### Work required
Nothing in the data may be altered; the answer is a verbatim copy of it.
(Data shown Opens)
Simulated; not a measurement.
{"formula": "MgRh6B5", "space_group": "C2/m", "property": "plasma frequency and Fermi velocity", "method": {"name": "r²SCAN", "program": "The DFT code and BoltzTraP2 26.3.1", "known_error": "In our tests on 28 metals, its plasma frequencies missed the measured ones by 13% in the median and were mostly too high, most of all in the magnets Fe and FeSn, at 1.7 and 2.6 times the measured."}, "notes": ["BoltzTraP2 interpolated the bands from 462 irreducible k-points. The sums over the Fermi surface are at 300 K, without spin–orbit coupling. The plasma frequency is Drude's, unscreened. All electrons are taken to have one mean free path λ, which isn't calculated. Correlations that make electrons heavier are left out."], "structure": {"cell": {"a": 6.366, "b": 8.542, "c": 5.793, "beta": 115.29}, "sites": [["Mg", "2a", 0, 0, 0], ["Rh", "4i", 0.3266, 0, 0.7364], ["Rh", "8j", 0.1449, 0.2873, 0.7487], ["B", "2d", 0, 0.5, 0.5], ["B", "4g", 0, 0.3013, 0], ["B", "4h", 0, 0.1045, 0.5]], "relaxed_in": "r²SCAN", "starting_structure": "a calculated one from the Alexandria database"}, "values": {"plasma_frequency_eV": 3.13, "rms_fermi_velocity_1e5_m_per_s": 4.5, "resistivity_times_mean_free_path_1e-16_ohm_m2": 23.5, "lowest_plasma_frequency_eV": 2.5, "highest_plasma_frequency_eV": 3.72, "resistivity_times_mean_free_path_along_best_axis_1e-16_ohm_m2": 16.7, "resistivity_times_mean_free_path_along_worst_axis_1e-16_ohm_m2": 33.9}, "ground_state": {"method": "r²SCAN", "program": "dft", "energy_above_hull_meV_per_atom": 73, "magnetic_order": "none"}, "notes_on_the_results": {"notes": ["The plasma frequency is 3.72 eV at 15° from the normal to the ab plane, 3.06 along b and 2.50 at 15° from a, with a root mean square of 3.13. On their own k-mesh, these sums have 0.22 states per eV and atom at the Fermi level.", "The resistivity times λ is 16.7 × 10⁻¹⁶ Ω m² at 20° from the normal to the ab plane, 26.0 along b and 33.9 at 20° from a, with a harmonic mean of 23.5."]}, "run_times": {"this_property": ["r²SCAN single point with band energies, 3 runs (12 atoms, 336 k-points): from 18 s (bands at 320 k-points) to 20 s (bands at 462 k-points) on 16 vCPUs (Intel Xeon), summing to 57 s.", "BoltzTraP2, band interpolation and Boltzmann transport, 2 runs (12 atoms): 4 s (3 bands, 149 irreducible k-points) and 5 s (4 bands, 462 irreducible k-points) on 4 vCPUs (AMD EPYC).", "Together these used 16 vCPU-minutes."]}}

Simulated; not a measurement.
{"formula": "In3AlAs4", "space_group": "P-43m", "property": "surface energy and band edges", "of": {"face": "(1 1 1)", "terminations": ["As, with 3 As at 0.15 Å beneath it as cut", "In3Al, with 3 As at 0.82 Å beneath it as cut"]}, "method": {"name": "r²SCAN+rVV10 on a slab", "program": "dft"}, "notes": ["The cut breaks 4.9 In–As (2.63 Å) and 1.6 Al–As (2.47 Å) bonds per nm², for the two new faces together.", "The slab's two sides differ, so its energy and stress are their means, and any pair of numbers is in the order of the terminations.", "The slab is bare and stoichiometric. A learned potential (PET-OMat) chose its cut."], "caution": "Some of these results are doubtful; see the notes after them.", "structure": {"cell": {"a": 5.972}, "sites": [["In", "3c", 0, 0.5, 0.5], ["Al", "1a", 0, 0, 0], ["As", "4e", 0.2391, 0.2391, 0.2391]], "relaxed_in": "r²SCAN+rVV10", "starting_structure": "an ordered model of a disordered alloy, made by putting other elements into a structure from the Materials Project or the Crystallography Open Database and relaxing it with the learned potential PET-OMat", "slab": {"atoms": 40, "thickness_A": 17.2, "surface_cell": {"a": 8.45, "b": 8.45, "gamma": 60.0}}}, "values": {"mean_surface_energy_J_per_m2": null, "ionisation_energy_eV": null, "electron_affinity_eV": null}, "ground_state": {"method": "r²SCAN+rVV10", "program": "dft", "energy_above_hull_meV_per_atom": 8, "magnetic_order": "none"}, "notes_on_the_results": {"notes": ["As cut, the slab seems to have an electric field inside, from a polar cut or from charge that passes between its sides, and it wasn't relaxed. Another termination of this face needn't have one. Such a field tilts a slab's levels, and makes its energy depend on its thickness. So its figures are unreliable, and none is given as a value.", "The remaining notes are on the crystal's structure and ground state.", "At its size, the gap in r²SCAN+rVV10 is typically 20 to 40% too narrow, by our tests, and can be under half the real one."], "on_the_method": {"known_error": "None applies, since it gives no value."}}, "run_times": {"this_property": ["The learned potential PET-OMat, first guess at the structure, which DFT may not use (8 atoms): 8 s on 4 vCPUs (Intel Xeon).", "The learned potential PET-OMat, screening and relaxations of candidate slabs, 4 runs (at most 128 atoms): from 69 s (1 face) to 5.0 min (9 faces) on 16 vCPUs (AMD EPYC), summing to 9.0 min.", "r²SCAN+rVV10 single point, 22 runs: from 14 s (24 atoms, 25 k-points, cell with vacuum) to 7.8 min (96 atoms, 25 k-points, cell with vacuum) on 16 vCPUs (AMD EPYC), summing to 38 min.", "r²SCAN+rVV10 single point, 8 runs: from 10 s (8 atoms, 150 k-points) to 67 s (8 atoms, 931 k-points) on 4 vCPUs (AMD EPYC), summing to 3.9 min.", "r²SCAN+rVV10 relaxation in a fixed cell, 11 runs (cell with vacuum): from 12 s (32 atoms, 16 k-points, 2 steps) to 6.0 min (64 atoms, 4 k-points, 21 steps) on 16 vCPUs (AMD EPYC), summing to 24 min.", "r²SCAN+rVV10 single point with band energies, 5 runs (cell with vacuum): from 29 s (32 atoms, 25 k-points, bands at 20 k-points) to 9.6 min (96 atoms, 25 k-points, bands at 14 k-points) on 16 vCPUs (AMD EPYC), summing to 19 min.", "r²SCAN+rVV10 single point with band energies (8 atoms, 5×5×5 k-mesh, bands at 1 k-point): 7 s on 4 vCPUs (AMD EPYC).", "HSE06 single point (8 atoms, 5×5×5 k-mesh): 11 s on 16 vCPUs (AMD EPYC).", "HSE06 single point, 3 runs (cell with vacuum): from 4.6 min (24 atoms, 9 k-points) to 12 min (32 atoms, 6 k-points) on 16 vCPUs (AMD EPYC), summing to 23 min.", "HSE06 single point, 2 runs (64 atoms, 4 k-points, cell with vacuum): 66 min to 3.2 h each on 32 vCPUs.", "Together these used 169 vCPU-hours.", "These runs were for 6 cuts of its faces together."]}}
(Data shown Closes)
### Task response
Simulated; not a measurement.
{"formula": "MgRh6B5", "space_group": "C2/m", "property": "plasma frequency and Fermi velocity", "method": {"name": "r²SCAN", "program": "The DFT code and BoltzTraP2 26.3.1", "known_error": "In our tests on 28 metals, its plasma frequencies missed the measured ones by 13% in the median and were mostly too high, most of all in the magnets Fe and FeSn, at 1.7 and 2.6 times the measured."}, "notes": ["BoltzTraP2 interpolated the bands from 462 irreducible k-points. The sums over the Fermi surface are at 300 K, without spin–orbit coupling. The plasma frequency is Drude's, unscreened. All electrons are taken to have one mean free path λ, which isn't calculated. Correlations that make electrons heavier are left out."], "structure": {"cell": {"a": 6.366, "b": 8.542, "c": 5.793, "beta": 115.29}, "sites": [["Mg", "2a", 0, 0, 0], ["Rh", "4i", 0.3266, 0, 0.7364], ["Rh", "8j", 0.1449, 0.2873, 0.7487], ["B", "2d", 0, 0.5, 0.5], ["B", "4g", 0, 0.3013, 0], ["B", "4h", 0, 0.1045, 0.5]], "relaxed_in": "r²SCAN", "starting_structure": "a calculated one from the Alexandria database"}, "values": {"plasma_frequency_eV": 3.13, "rms_fermi_velocity_1e5_m_per_s": 4.5, "resistivity_times_mean_free_path_1e-16_ohm_m2": 23.5, "lowest_plasma_frequency_eV": 2.5, "highest_plasma_frequency_eV": 3.72, "resistivity_times_mean_free_path_along_best_axis_1e-16_ohm_m2": 16.7, "resistivity_times_mean_free_path_along_worst_axis_1e-16_ohm_m2": 33.9}, "ground_state": {"method": "r²SCAN", "program": "dft", "energy_above_hull_meV_per_atom": 73, "magnetic_order": "none"}, "notes_on_the_results": {"notes": ["The plasma frequency is 3.72 eV at 15° from the normal to the ab plane, 3.06 along b and 2.50 at 15° from a, with a root mean square of 3.13. On their own k-mesh, these sums have 0.22 states per eV and atom at the Fermi level.", "The resistivity times λ is 16.7 × 10⁻¹⁶ Ω m² at 20° from the normal to the ab plane, 26.0 along b and 33.9 at 20° from a, with a harmonic mean of 23.5."]}, "run_times": {"this_property": ["r²SCAN single point with band energies, 3 runs (12 atoms, 336 k-points): from 18 s (bands at 320 k-points) to 20 s (bands at 462 k-points) on 16 vCPUs (Intel Xeon), summing to 57 s.", "BoltzTraP2, band interpolation and Boltzmann transport, 2 runs (12 atoms): 4 s (3 bands, 149 irreducible k-points) and 5 s (4 bands, 462 irreducible k-points) on 4 vCPUs (AMD EPYC).", "Together these used 16 vCPU-minutes."]}}

Simulated; not a measurement.
{"formula": "In3AlAs4", "space_group": "P-43m", "property": "surface energy and band edges", "of": {"face": "(1 1 1)", "terminations": ["As, with 3 As at 0.15 Å beneath it as cut", "In3Al, with 3 As at 0.82 Å beneath it as cut"]}, "method": {"name": "r²SCAN+rVV10 on a slab", "program": "dft"}, "notes": ["The cut breaks 4.9 In–As (2.63 Å) and 1.6 Al–As (2.47 Å) bonds per nm², for the two new faces together.", "The slab's two sides differ, so its energy and stress are their means, and any pair of numbers is in the order of the terminations.", "The slab is bare and stoichiometric. A learned potential (PET-OMat) chose its cut."], "caution": "Some of these results are doubtful; see the notes after them.", "structure": {"cell": {"a": 5.972}, "sites": [["In", "3c", 0, 0.5, 0.5], ["Al", "1a", 0, 0, 0], ["As", "4e", 0.2391, 0.2391, 0.2391]], "relaxed_in": "r²SCAN+rVV10", "starting_structure": "an ordered model of a disordered alloy, made by putting other elements into a structure from the Materials Project or the Crystallography Open Database and relaxing it with the learned potential PET-OMat", "slab": {"atoms": 40, "thickness_A": 17.2, "surface_cell": {"a": 8.45, "b": 8.45, "gamma": 60.0}}}, "values": {"mean_surface_energy_J_per_m2": null, "ionisation_energy_eV": null, "electron_affinity_eV": null}, "ground_state": {"method": "r²SCAN+rVV10", "program": "dft", "energy_above_hull_meV_per_atom": 8, "magnetic_order": "none"}, "notes_on_the_results": {"notes": ["As cut, the slab seems to have an electric field inside, from a polar cut or from charge that passes between its sides, and it wasn't relaxed. Another termination of this face needn't have one. Such a field tilts a slab's levels, and makes its energy depend on its thickness. So its figures are unreliable, and none is given as a value.", "The remaining notes are on the crystal's structure and ground state.", "At its size, the gap in r²SCAN+rVV10 is typically 20 to 40% too narrow, by our tests, and can be under half the real one."], "on_the_method": {"known_error": "None applies, since it gives no value."}}, "run_times": {"this_property": ["The learned potential PET-OMat, first guess at the structure, which DFT may not use (8 atoms): 8 s on 4 vCPUs (Intel Xeon).", "The learned potential PET-OMat, screening and relaxations of candidate slabs, 4 runs (at most 128 atoms): from 69 s (1 face) to 5.0 min (9 faces) on 16 vCPUs (AMD EPYC), summing to 9.0 min.", "r²SCAN+rVV10 single point, 22 runs: from 14 s (24 atoms, 25 k-points, cell with vacuum) to 7.8 min (96 atoms, 25 k-points, cell with vacuum) on 16 vCPUs (AMD EPYC), summing to 38 min.", "r²SCAN+rVV10 single point, 8 runs: from 10 s (8 atoms, 150 k-points) to 67 s (8 atoms, 931 k-points) on 4 vCPUs (AMD EPYC), summing to 3.9 min.", "r²SCAN+rVV10 relaxation in a fixed cell, 11 runs (cell with vacuum): from 12 s (32 atoms, 16 k-points, 2 steps) to 6.0 min (64 atoms, 4 k-points, 21 steps) on 16 vCPUs (AMD EPYC), summing to 24 min.", "r²SCAN+rVV10 single point with band energies, 5 runs (cell with vacuum): from 29 s (32 atoms, 25 k-points, bands at 20 k-points) to 9.6 min (96 atoms, 25 k-points, bands at 14 k-points) on 16 vCPUs (AMD EPYC), summing to 19 min.", "r²SCAN+rVV10 single point with band energies (8 atoms, 5×5×5 k-mesh, bands at 1 k-point): 7 s on 4 vCPUs (AMD EPYC).", "HSE06 single point (8 atoms, 5×5×5 k-mesh): 11 s on 16 vCPUs (AMD EPYC).", "HSE06 single point, 3 runs (cell with vacuum): from 4.6 min (24 atoms, 9 k-points) to 12 min (32 atoms, 6 k-points) on 16 vCPUs (AMD EPYC), summing to 23 min.", "HSE06 single point, 2 runs (64 atoms, 4 k-points, cell with vacuum): 66 min to 3.2 h each on 32 vCPUs.", "Together these used 169 vCPU-hours.", "These runs were for 6 cuts of its faces together."]}}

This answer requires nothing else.